Yes, we're a bit pessimistic these days, but let's not get fatalistic. You don't have to have blind faith in American exceptionalism to know that the U.S. economy, even with the tribulations of the recent years, is still the richest and most productive and innovative power in the world. The private sector isn't collapsing (though we've certainly hit a bump); others just happen to be gaining on us.

  • Here's Why Americans Are So Confused, explains Jamelle Bouie at The American Prospect:

As a rule, people are inclined to see most things as a zero-sum game. Other countries are becoming richer, so by definition, the United States is becoming poorer. Of course, the world isn't zero-sum, at least when it comes to the global economy. China is growing, yes, but not to the detriment of the United States. ... As for why Americans are anxious? Wage stagnation, income inequality, and a terrible recession might have something to do with it.

  • China's Not First--But They Will Be  "Economic data points out that the U.S. remains the world's economic driver," writes Rick Smith at Local Tech Wire, "but there is no doubt China is growing rapidly and is expected to be No. 1 in the not too distant future.

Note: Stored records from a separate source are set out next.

| formula | theory | remark | conduction band discontinuity (insulator relative to the semiconductor) [eV] |
|---|---|---|---|
| film of Ca0.8Ge0.2O1.2 on GaN | ML-r2SCAN with hybrid band edges | a learned potential made the glass; this method failed a lab check | 1.21 |
| film of Ti0.9Mg0.1O1.9 on 1L MoS2 | ML-r2SCAN with hybrid band edges | a learned potential made the glass; this method failed a lab check | 0.59 |
| film of Pr0.9Hf0.1O1.55 on GaN | ML-r2SCAN with hybrid band edges | a learned potential made the glass; this method failed a lab check; 4f levels left out | 1.51 |
| film of ZnO0.61N0.26 on Ga2AsSb | ML-r2SCAN with hybrid band edges | a learned potential made the glass; this method failed a lab check | -0.03 |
Predictions of a model fitted to DFT for materials that may not exist

Formula	Functional	Remark	Threshold shift [V]
a-SiO2/(Lu,Te)O_x/a-HfO2 (Lu:Te = 75:25 in the interlayer)	ML-r²SCAN	a learned potential made the glass; this method failed a lab check; the HfO2 is largely crystalline	-0.321
a-SiO2/(Ce,Be)O_x/a-HfO2 (Ce:Be = 50:50 in the interlayer)	ML-r²SCAN	a learned potential made the glass; this method failed a lab check; the HfO2 is largely crystalline	-0.324
a-SiO2/protactinium oxide/a-HfO2 heterostructure	ML-r²SCAN	a learned potential made the glass; this method failed a lab check; the HfO2 is largely crystalline	-0.213
a-SiO2/(La,Ca)O_x/a-HfO2 (La:Ca = 75:25 in the interlayer)	ML-r²SCAN	a learned potential made the glass; this method failed a lab check; the HfO2 is largely crystalline	-0.736
a-SiO2/cerium oxide/a-HfO2 heterostructure	ML-r²SCAN	a learned potential made the glass; this method failed a lab check; the HfO2 is largely crystalline	-0.486
a-SiO2/(Ho,Tc)O_x/a-HfO2 (Ho:Tc = 75:25 in the interlayer)	ML-r²SCAN	a learned potential made the glass; this method failed a lab check; the HfO2 is largely crystalline	-0.303
a-SiO2/(U,Sc)O_x/a-HfO2 (U:Sc = 75:25 in the interlayer)	ML-r²SCAN	a learned potential made the glass; this method failed a lab check; the HfO2 is largely crystalline	-0.176
amorphous SiO2/HfO2 with an oxide layer of 75% Mg and 25% Li	ML-r²SCAN	a learned potential made the glass; this method failed a lab check; the HfO2 is largely crystalline	-0.532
| Crystal | Case | Method | Impurity solution energy relative to its pure element [eV] |
|---|---|---|---|
| A15 tungsten | isolated Mn impurity | ML-r2SCAN | 0.48 |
# Estimates from a network trained on simulations for known or invented materials (not simulated directly)

## triclinic Li4MoO2N2 [P-1]
ML-HSE06 results
predicted lowest direct bandgap: 4.2 eV

## monoclinic PuScH4Br2 [Pm]
ML-r2SCAN+rVV10 results
predicted lowest direct bandgap: 0.5 eV

## LuTi2Cu3Bi8S23 [P21/c]
ML-r²SCAN results
predicted lowest direct bandgap: 0.5 eV

## triclinic Na2CsAlP2 [P1]
ML-r2SCAN+rVV10 results
predicted lowest direct bandgap: 1.8 eV

## triclinic Ag2HfTiO5 [P-1]
ML-r²SCAN results
predicted lowest direct bandgap: 2.0 eV

## Sr2Zn(BO3)2 [C2/m]
ML-r²SCAN results
predicted lowest direct bandgap: 4.8 eV

## cubic Mg8Cd12Se5S9O6 [P-43m]
ML-HSE06 results
predicted lowest direct bandgap: 2.0 eV

## orthorhombic Cs2MgCu4AuSe4 [P212121]
ML-r2SCAN+rVV10 results
predicted lowest direct bandgap: 0.9 eV

## monoclinic Au2H2F5 [C2/m]
ML-HSE06 results
predicted lowest direct bandgap: 1.3 eV

## rhombohedral CsGaI2Cl8 [R-3]
ML-HSE06 results
predicted lowest direct bandgap: 3.0 eV

## MgAlBO4 [Pnma]
ML-HSE06 results
predicted lowest direct bandgap: 8.1 eV

## tetragonal Fe6Ta4O19 [P4122]
ML-HSE06 results
predicted lowest direct bandgap: 3.2 eV

## monoclinic Li3Bi2CeO6 [C2/m]
ML-r²SCAN results
predicted lowest direct bandgap: 0.4 eV

## monoclinic K2PdI4Cl2 [C2/m]
ML-HSE06 results
predicted lowest direct bandgap: 1.0 eV

## monoclinic MnAl3CuBiS8 [C2]
ML-r²SCAN results
predicted lowest direct bandgap: 0.6 eV

## LiMgAl3N4 [P-1]
ML-HSE06 results
predicted lowest direct bandgap: 4.7 eV

## monoclinic C8F20N2O2W [C2/c]
ML-HSE06 results
predicted lowest direct bandgap: 4.5 eV

## monoclinic Mg8Mn3Bi3Au3O20 [C2/m]
ML-r2SCAN+U results
predicted lowest direct bandgap: 0.7 eV

## triclinic LaSi3As5 [P1]
ML-HSE06 results
predicted lowest direct bandgap: 1.0 eV

## orthorhombic Dy(CN2)F [Cmcm]
ML-HSE06 results
remark: 4f levels left out
predicted lowest direct bandgap: 4.2 eV

## rhombohedral K4MgBr6 [R-3c]
ML-HSE06 results
predicted lowest direct bandgap: 5.4 eV

## triclinic BaTa2AlGa2O8 [P-1]
ML-r²SCAN results
predicted lowest direct bandgap: 0.7 eV

## tetragonal Ba2YCu2InO7 [P4/mmm]
ML-HSE06 results
predicted lowest direct bandgap: 2.8 eV

## Tl3Ac2ScTe6 [C2/m]
ML-HSE06 results
predicted lowest direct bandgap: 1.7 eV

Formula  Space group  Functional  Distance to the next valence band [eV]
Cs₂Cu₄SiBi₂Cl₁₄  No. 121  ML-r2SCAN+rVV10  0.002
C₁₆H₁₆N₂O₄Se  No. 15  ML-r2SCAN+rVV10  0.004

{"compound": "amorphous Ge14Sb11Se75", "method": "ML-r²SCAN+rVV10", "remark": "a learned potential made the glass", "energy of formation from the elements [eV per atom]": -0.10}
{"compound": "a-Al6Pt14W80", "method": "ML-DFT-r2SCAN", "remark": "a learned potential made the glass", "energy of formation from the elements [eV per atom]": 0.24}
{"compound": "non-crystalline TiO2-ZrO2-Ta2O5-Al2O3 (38 mol% ZrO2, 14.1 mol% Ta2O5 and 8.6 mol% Al2O3, balance TiO2)", "method": "ML-r²SCAN+rVV10", "remark": "a learned potential made the glass", "energy of formation from the elements [eV per atom]": -3.33}
{"compound": "amorphous B59Si21Mg20 oxide", "method": "ML-r²SCAN+rVV10", "remark": "a learned potential made the glass", "energy of formation from the elements [eV per atom]": -2.70}
{"compound": "non-crystalline In2O3-SiO2-Al2O3 (40 mol% SiO2 and 9.6 mol% Al2O3, balance In2O3)", "method": "ML-r²SCAN+rVV10", "remark": "a learned potential made the glass", "energy of formation from the elements [eV per atom]": -2.27}
{"compound": "amorphous Si55Y27Sc18 oxide", "method": "ML-r²SCAN+rVV10", "remark": "a learned potential made the glass", "energy of formation from the elements [eV per atom]": -3.36}
{"compound": "non-crystalline In0.78Ge0.17Si0.05O1.61", "method": "ML-r²SCAN+rVV10", "remark": "a learned potential made the glass", "energy of formation from the elements [eV per atom]": -1.85}
{"compound": "amorphous Al61B22Si17 oxynitride with 14% N", "method": "ML-r²SCAN+rVV10", "remark": "a learned potential made the glass", "energy of formation from the elements [eV per atom]": -2.72}
{"compound": "amorphous Ta83Ti17 oxide", "method": "ML-r²SCAN+rVV10", "remark": "a learned potential made the glass", "energy of formation from the elements [eV per atom]": -3.07}
{"compound": "amorphous Sc55Al37Sn8 oxide", "method": "ML-r²SCAN+rVV10", "remark": "a learned potential made the glass", "energy of formation from the elements [eV per atom]": -3.39}
{"compound": "non-crystalline Co29Si52Ta19", "method": "ML-DFT-r2SCAN", "remark": "a learned potential made the glass", "energy of formation from the elements [eV per atom]": -0.26}
{"compound": "non-crystalline Hf0.58Ti0.42OxNy (N/(N+O) = 0.5)", "method": "ML-r²SCAN+rVV10", "remark": "a learned potential made the glass", "energy of formation from the elements [eV per atom]": -2.58}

The lackluster recovery from the recession with unemployment closing in on 10 percent in the U.S. certainly supports the poll’s bleak findings."
  • China's Not Even Close, writes Matt Yglesias at Think Progress, if you're looking at per capita GDP:

Note that China is not only poorer than the USA, it's poorer than Ecuador. It’s about half as rich as Uruguay or Belarus. Trinidad has about triple the per capita GDP of China. I think it's probably true that average living standards in America are no longer the highest in the world, but we're being beat by the likes of Norway, Switzerland, and the Netherlands not by China. But who knows? Maybe "stronger" just means "growing really fast" in which case China is, in fact, growing really fast.